At Cal Orko you will find 462 distinct dinosaur tracks from at least 8 different species, totaling an incredible 5,055 individual dinosaur footprints.
So how do thousands of dinosaur footprints come to be, on a seemingly vertical rock face hundreds of feet high, They can climb walls aswell?
“It was unique climate fluctuations that made the region a palaeontological honey pot. The creatures’ feet sank into the soft shoreline in warm damp weather, leaving marks that were solidified by later periods of drought. Wet weather then returned, sealing the prints below mud and sediment.
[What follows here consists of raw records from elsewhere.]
When RuIrP (F-43m, cubic) is calculated with r²SCAN, the unscreened plasma energy of free electrons is 8.20 eV, the lowest plasmon is 22.23 eV, the plasmonic quality −ε1/ε2 at 633 nm is 1.3, the sunlight absorbed by an opaque piece is 28 %, the daylight through a 10 nm film is 47 % and the mean interband ε2 from 800 to 2500 nm is 23.

When SrNi2In (R-3m, rhombohedral) is calculated with r²SCAN, the states at the Fermi level per eV per atom of its element (Sr 4d) is 0.31, the states at the Fermi level per eV per atom of its element (Ni 3d) is 0.71, the states at the Fermi level per eV per atom of its element (In 5s) is 0.034 and the states at the Fermi level per eV per atom of its element (In 5p) is 0.60.

We ran r²SCAN on RhPd2In3 (P4/mmm, tetragonal) and found that its unscreened plasma energy of free electrons is 6.19 eV, its least unscreened plasma energy over polarisations is 5.95 eV, its lowest plasmon is 11.86 eV, its plasmonic quality −ε1/ε2 at 633 nm is 0.44, its sunlight absorbed by an opaque piece is 36 % and its daylight through a 10 nm film is 45 %.

When Tl3Ba2PaS6 (C2/m, monoclinic) is calculated with r2SCAN+rVV10, the elastic constant (C46) is 9.0 GPa.

We ran r²SCAN on ordered Ta3W0.5Mo0.5 (I4/mmm, tetragonal) (remark: metallic, and in good metals electrons carry most of the heat) and found that its bulk over shear modulus is 3.99, its longitudinal sound speed is 4.25 km/s, its transverse sound speed is 1.84 km/s, its mean sound speed is 2.08 km/s, its Debye temperature is 239 K and its minimum lattice thermal conductivity is 0.66 W/(m K).

We ran r²SCAN on ordered Zr0.5Ti0.5In0.5Al0.5 (P4mm, tetragonal) and found that its electrons per atom (filled shells, Zr 4d) is 3.2, its band centre from the Fermi level (filled shells, Zr 4d) is -1.68 eV, its electrons per atom (filled shells, Ti 3d) is 2.9, its band centre from the Fermi level (filled shells, Ti 3d) is -1.22 eV, its electrons per atom (filled shells, In 5s) is 1.1 and its band centre from the Fermi level (filled shells, In 5s) is -6.18 eV.

When fluorite-type PtAl2 (Fm-3m) is calculated with r²SCAN, the interband ε2 (0.5 eV) is 14, the interband ε2 (0.75 eV) is 22, the interband ε2 (1 eV) is 29, the interband ε2 (1.25 eV) is 18, the interband ε2 (1.5 eV) is 8.5 and the interband ε2 (2 eV) is 3.7.

When RbLiCoBr4 (P21/m) is calculated with r2SCAN+U+rVV10, the mean spins with what they induce (Co) is 3 μB.

When Ba2CoRuO6 (C2/m, monoclinic) is calculated with r2SCAN+U, the bulk over shear modulus is 2.21, the longitudinal sound speed is 5.47 km/s, the transverse sound speed is 2.91 km/s, the mean sound speed is 3.25 km/s, the Debye temperature is 408 K and the minimum lattice thermal conductivity is 1.1 W/(m K).

When Ni5Pt6Ga (Immm) is calculated with r²SCAN, the plasma frequency is 5.15 eV, the rms Fermi velocity is 3.96 ×10⁵ m/s, the resistivity times mean free path is 10.1 ×10⁻¹⁶ Ω m², the lowest plasma frequency is 5.01 eV, the highest plasma frequency is 5.22 eV and the resistivity times mean free path along best axis is 9.37 ×10⁻¹⁶ Ω m².

We ran r²SCAN on CaEuCu2Sb2 (P-3m1, trigonal) and found that its magnetisation is 0.57 T and its spin polarisation at Fermi level is 89 %.

We ran r²SCAN on AuGaSi (C2/m, monoclinic) and found that its volume is 18.2 Å³ per atom.

When Bi2MgO4 (C2/m, monoclinic) is calculated with GW (G0W0@r2SCAN), the calculated band gap is 3.59 eV.

We ran r²SCAN on Ni3Pt7 (P-1, triclinic) and found that its electrons per atom (filled shells, Ni 3d) is 8.7, its band centre from the Fermi level (filled shells, Ni 3d) is -2.22 eV, its electrons per atom (filled shells, Pt 5d) is 9.0 and its band centre from the Fermi level (filled shells, Pt 5d) is -3.54 eV.

We ran r²SCAN on CsBi4F13 (I-4, tetragonal) and found that its nearest neighbours (Bi–F) is 2.16 Å and its nearest neighbours (Cs–F) is 2.82 Å.

When LiCeZrS4 (Imma) is calculated with r²SCAN, the plasma frequency is 0.63 eV, the rms Fermi velocity is 1.16 ×10⁵ m/s, the resistivity times mean free path is 256 ×10⁻¹⁶ Ω m², the lowest plasma frequency is 0.39 eV, the highest plasma frequency is 0.87 eV and the resistivity times mean free path along best axis is 172 ×10⁻¹⁶ Ω m².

Computed values

When the (101) surface of Sc2Sb [P4/nmm] (7.3 Å film) is calculated with r2SCAN, the work function is 2.5 eV. When the (001) facet of NbPtAu [Cmcm, orthorhombic] (11.6 Å film) is calculated with PBEsol, the density of states within about 0.2 eV of the Fermi level is 0.875 states/eV per atom. We ran PBEsol on rock-salt SnSe [Fm-3m] (remark: doubtful: the k-points may have missed a band edge, or a crossing of bands) and found that its calculated gap between filled and empty levels is 0.034 eV. When the (001) facet of ScZr2Bi [Cmcm, orthorhombic] (4.3 Å film) is calculated with PBEsol, the density of states within about 0.2 eV of the Fermi level is 1.303 states/eV per atom. When Fe3Co2 [P4/mmm, tetragonal] is calculated with GAM, the density of states within about 0.2 eV of the Fermi level is 0.430 states/eV per atom, the spin polarisation near the Fermi level is -38.74 % and the largest spin moment on one atom is 2.910 μB. When vanadium at the silicon position in cubic CaSiO3 perovskite (1 in 8) is calculated with HSE06, the calculated gap between filled and empty levels is 2.822 eV, the net spin moment of the cell is 1 μB and the largest spin moment on one atom is 0.936 μB. We ran r2SCAN on Cu2MnGeTe4 [Fmm2, orthorhombic] and found that its lattice constant a is 8.636 Å, its lattice constant b is 8.638 Å, its lattice constant c is 11.95 Å, its density is 5.699 g/cm³, its mean distance to the nearest neighbour is 2.597 Å and its mean distance from Mn to its 4 nearest neighbours is 2.737 Å. We ran rev-vdW-DF2 on the (100) facet of Al2S3 [C2/m, monoclinic] (22.3 Å film) and found that its ionization energy is 6.3 eV. We ran TASK on a 2D sheet of Sn2NiF6 [P-3, trigonal] (2 layers) and found that its largest spin moment on one atom is 1.780 μB. We ran r2SCAN on the (11-20) facet of LaNiO6I [P312, trigonal] (10.4 Å film) and found that its largest spin moment on one atom is 0.901 μB. When IrNi5 [P-62m] is calculated with PBEsol (remark: without LO-TO splitting), the top optical phonon is 285 cm-1. When HfPtSe3Te [P1, triclinic] is calculated with rVV10 (remark: doubtful: it relaxed to a cell whose proportions differ from the given one's by over 8%), the calculated band gap is 0.0 eV. We ran HSE06 on Zn2SnSiP4 [I-4, tetragonal] and found that its calculated widest gap near the Fermi level is 1.964 eV and its calculated gap between filled and empty levels is 1.964 eV. We ran HSE06 on Li5CuO4 [C2/m, monoclinic] and found that its calculated widest gap near the Fermi level is 2.749 eV and its calculated gap between filled and empty levels is 2.749 eV. When the point defect Se_Cl (6-fold site) in Cs2ScCl5 [P4/mmm, tetragonal] (1 in 20) is calculated with r2SCAN, the substitution energy is 3.2 eV. When a (100) thin film of NiAl2 (about 8 Å thick ({100} on the underlying tetragonal axes), with In for the outermost Al) is calculated with optB88-vdW, the work function is 4.3 eV. When the (100) facet of Mg2ZnO3 [P4/nmm, tetragonal] (9.0 Å film) is calculated with HSE06, the electron affinity is 2.9 eV. When the point defect I_Te in NaGaTe2 [I-42d, tetragonal] (1 in 16) is calculated with LDA (remark: doubtful: the moment doesn't fit the electron count, so bands are partly filled on this k-mesh), the net spin moment of the cell is 0.750 μB and the largest spin moment on one atom is 0.134 μB. We ran PET-OMAD-S (machine-learned potential) on Mg2Sb3As [Cm, monoclinic] and found that its volume is 26 Å³/atom. When the point defect Vac_Zn[0] in ZnTiO3 [P-1, triclinic] (30-atom cell, from the pure elements) is calculated with HSE06, the defect formation energy is 6.3 eV. When Cs2GeCl5I [I4mm, tetragonal] is calculated with HSE06, the hole mass (harmonic mean over directions) is 1.244 m_e. When ZrCr6Ge6 [P6/mmm, hexagonal] is calculated with LDA, the density of states within about 0.4 eV of the Fermi level is 0.866 states/eV per atom. When the point defect Lu_Y in Y3AlO [Pm-3m, cubic] (1 in 24) is calculated with HSE06, the density of states within about 0.4 eV of the Fermi level is 0.509 states/eV per atom. When the (001) surface of NbCoAl [Pnma] (10.9 Å film) is calculated with r2SCAN, the surface energy is 2.3 J/m2. When InAlSe2 [C2/m, monoclinic] is calculated with PBEsol, the energy of formation is -0.6 eV/atom. When the (10-10) facet of Sc4PdCu2Ga [R-3m, rhombohedral] (6.6 Å film) is calculated with GAM, the density of states within about 0.2 eV of the Fermi level is 0.932 states/eV per atom. We ran HSE06 on the (101) facet of Zr4PtSi [P4/mcc, tetragonal] (4.2 Å film) (remark: doubtful: it includes the strain energy of another functional's geometry) and found that its surface energy is 1.9 J/m2. When the (010) facet of LaCrOSe2 [C2/m, monoclinic] (5.8 Å film) is calculated with HSE06, the largest spin moment on one atom is 3.649 μB. We ran r2SCAN on CaPtPb2O6 [Cmmm, orthorhombic] and found that its density of states within about 0.4 eV of the Fermi level is 0.248 states/eV per atom. We ran PBEsol on the point defect Rb_i[0] in Rb2Mn3S4 [C2/m, monoclinic] (36-atom cell, from the pure elements) (remark: not the ground state) and found that its defect formation energy is 0.8 eV. We ran PBEsol+D3(BJ) on a neutral Na vacancy (site 2 of 2) in Na2BiInSe4 [P2/m] (32-atom cell) (remark: doubtful) and found that its net spin moment of the cell is 0.398 μB and its largest spin moment on one atom is 0.036 μB. When the (100) facet of RuNiGeSi [P2_1, monoclinic] (13.9 Å film) is calculated with r2SCAN, the work function is 4.3 eV.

Simulation summary

Task: estimate the GLLB-SC result for zinc-blende Si0.5Ge0.5 (space group #216).
Answer: calculated lowest direct bandgap 2.284 eV

Task: estimate the HSE06 result for In4S4TeSe (space group #44) ([010], [001] shear strain component = +3%).
Answer: calculated lowest direct bandgap 2.464 eV

Q: What does HSE06 give for CaSn2Te3 (space group #71)?
A: The calculated lowest direct bandgap is 0.908 eV.

Q: What does PBEsol give for orthorhombic zirconium molybdate ((001)-plane biaxial strain: -0.8%)?
A: The calculated lowest direct bandgap is 3.286 eV.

The wet-dry pattern was repeated seven times, preserving multiple layers of prints. The cherry on the cake was added when tectonic activity pushed the flat ground up to a brilliant viewing angle – as if nature was aware of its tourism potential.”
Cal Orko is one of the few locations in the world where you will find a concentration of footprints from a variety of dinosaurs that lived at the end of the Cretaceous period. The sheer size, geological significance, biodiversity and social behaviour that can be studied here makes Cal Orko a special place.
Take the trail of Johnny Walker for example. Johnny Walker was the name given to a baby Tyrannosaurus Rex whose 367 meter (~1200 ft) path can be traced and observed here.
Cal Orko is situated entirely within a limestone quarry owned by FANCESA, Bolivia’s National Cement Factory. Located in the ‘El Molino’ formation, the sight of heavy mining machinery set against a backdrop of 68 million-year-old dinosaur footprints creates an intriguing parallel.